/tap-ts-starter

A Singer tap built with TypeScript/javascript that runs in Node and produces JSON-formatted data following the Singer spec.

Primary LanguageTypeScriptMIT LicenseMIT

tap-ts-starter

This is a Singer tap built with TypeScript/javascript that runs in Node and produces JSON-formatted data following the Singer spec, and most of the spec is reflected in tap-types.ts.

This tap:

  • Scans a local folder, treating the files it finds there as emails (MIME), parsing them into JSON with Nodemailer.Mailparser
  • Outputs a schema along with the resulting json for each file

This tap is also meant as a template to be forked for other uses. It separates the scanning of a resource collection (e.g. a folder) and the parsing of the individual resources (e.g. MIME files) into separate modules for easy drop-in replacement. A scanner module is included (scan-dir.ts for scanning local folders) and a parser module (parse-mime.ts for parsing emails) is included as well.

This code path is documented here.

New-School Code

If you're used to JavaScript code, here are a few newer ES6/ES7/TypeScript code features we use that might be new to you:

  • Arrow functions are largely interchangable with the more familiar function syntax:

let aFunction = () => {...

is roughly equal to

function aFunction() {...

  • Promises replace callbacks to clean up and clarify our code
  • Async/await builds on promises to make asynchronous code almost as simple (in many cases) as synchronous.

AWS Lambda Deployment

In addition to running as Singer taps, parsers can also be deployed as AWS Lambda functions. This allows you to take the exact same parser that your tap uses and deploy it to parse files one-at-at-time via triggers which run as they are dropped into a bucket. This functionality is enabled out of the box; the deploy script will create the bucket, deploy the parser as a Lambda function and add a trigger to call it when files are created in the bucket.
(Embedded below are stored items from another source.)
{"compound": "SiGeO4", "space_group": "Cmmm", "method": "SevenNet-l3i5 (machine-learned potential)", "volume [Å³ per atom]": 8.8}
{"compound": "silver copper germanide AgCu6Ge", "space_group": "No. 38", "method": "DFT-r2SCAN", "volume [Å³ per atom]": 12.7}
{"compound": "L21 SnCuRh2", "method": "DFT-r2SCAN", "volume [Å³ per atom]": 14.6, "measured": "volume = 14.51 Å³/atom (diffraction)"}
{"compound": "PdNiGe", "space_group": "P-62m", "method": "DFT-r2SCAN", "volume [Å³ per atom]": 13.4}
{"compound": "scandium bismuth selenide ScBiSe", "space_group": "No. 129", "method": "DFT-PBEsol", "volume [Å³ per atom]": 24.4}
{"compound": "SrSeO4", "space_group": "No. 88", "method": "MACE-MPA-0 (machine-learned potential)", "volume [Å³ per atom]": 14.7, "measured": "SrSeO4 (P21/c): volume = 14.52 Å³/atom (diffraction)"}
{"compound": "ordered Mg0.25Zn0.75S", "space_group": "No. 8", "method": "PET-OMAD-S (machine-learned potential)", "volume [Å³ per atom]": 20.0}
{"compound": "strontium lutetium fluoride SrLuF5", "space_group": "No. 15", "method": "DFT-PBEsol", "volume [Å³ per atom]": 13.1}
{"compound": "CsPrCdSe3", "space_group": "Cmcm", "method": "MACE-MPA-0 (machine-learned potential)", "volume [Å³ per atom]": 34.6, "measured": "volume = 32.43 Å³/atom (153 K, diffraction)"}
{"compound": "CaCu4Zn4 intermetallic", "space_group": "No. 87", "method": "PET-MAD-S 1.6 (machine-learned potential)", "volume [Å³ per atom]": 16.1}
{"compound": "barium strontium tin sulfide Ba2Sr2SnS5", "space_group": "No. 8", "method": "DFT-r2SCAN", "volume [Å³ per atom]": 29.5}
{"compound": "gallium antimonide GaSb", "space_group": "No. 166", "method": "DFT-PBEsol", "volume [Å³ per atom]": 28.8}
{"compound": "Sc5CuS8", "space_group": "F-43m", "method": "DFT-PBEsol", "volume [Å³ per atom]": 20.5}
{"compound": "Si2OSe3", "space_group": "C2/m", "method": "HSE06+D3", "volume [Å³ per atom]": 26.0}
{"compound": "TiBr2Cl", "space_group": "No. 40", "method": "r²SCAN+D3(BJ)", "volume [Å³ per atom]": 26.8}
{"compound": "Ba6CaMg intermetallic", "space_group": "No. 139", "method": "DFT-r2SCAN", "remark": "doubtful: it relaxed to a cell whose proportions differ from the given one's by over 8%", "volume [Å³ per atom]": 57.4}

This code path is documented here.

Quick Start

  • Dependencies:
    • git
    • nodejs - At least v6.3 (6.9 for Windows) required for TypeScript debugging
    • npm (installs with Node)
    • typescript - installed as a development dependency
    • serverless - npm install -g serverless to install globally
  • Clone: git clone https://github.com/donpedro/tap-ts-starter.git
    • After cloning the repo, be sure to run npm install to install npm packages
  • Debug: with VScode use Open Folder to open the project folder, then hit F5 to debug. This runs without compiling to javascript using ts-node
  • Test: npm test or npm t
  • Compile documentation: npm run build-docs-tap and npm run build-docs-aws
  • Compile to javascript: npm run build
  • Deploy to AWS using serverless: serverless deploy --aws-profile [profilename]
  • More options are included from TypeScript Library Starter and are documented here
  • Run using included test data (be sure to build first): node dist/tap-main.cjs.js --config tap-config.json

Testing

We are using Jest for our testing. We run each file in testdata against parseItem, which is the current parser, declared in tap-main.ts. This is done in test/parse-testdata.test.ts which is the Jest test case for testing the parser.

It works by first reading two files:

  • First is the test data file, is in the testdata folder
  • Second is a .json file that contains an expected result from running parseItem on the corresponding test file

These two files are passed into a "matcher" which is a jest function used to check that values meet a certain condition. We are checking if the expected result file matches what we actually get when we run parseItem.

To add a test case:

  • Add a test file to the testdata/tests folder
    • Run the VS Code debugger with the configuration Debug parseItem using current opened test file while your new test file is open on the screen.
    • Copy the output from the debug console
    • Run the copied result through this JSON-validator in order to check is JSON is valid and to format in a more readable way
  • Add a .json file to the testdata/expectedResults folder
  • Take the newly formatted JSON and paste it into your test output file
  • In "test-config.json" there is an array of JSON objects. Each object has two properties: testdata and expectedresult. Add a new object with your new file names.
  • The tester will now run through all tests including the newly added test case

To run the tester: run the command npm test

As the tester runs it will print which files are being tested

Example: Tested data input: test.eml with expected output: test.json

If a test case fails, the files it failed with will be the last files printed.

Notes

Note: This document is written in Markdown. We like to use Typora and Markdown Preview Plus for our Markdown work.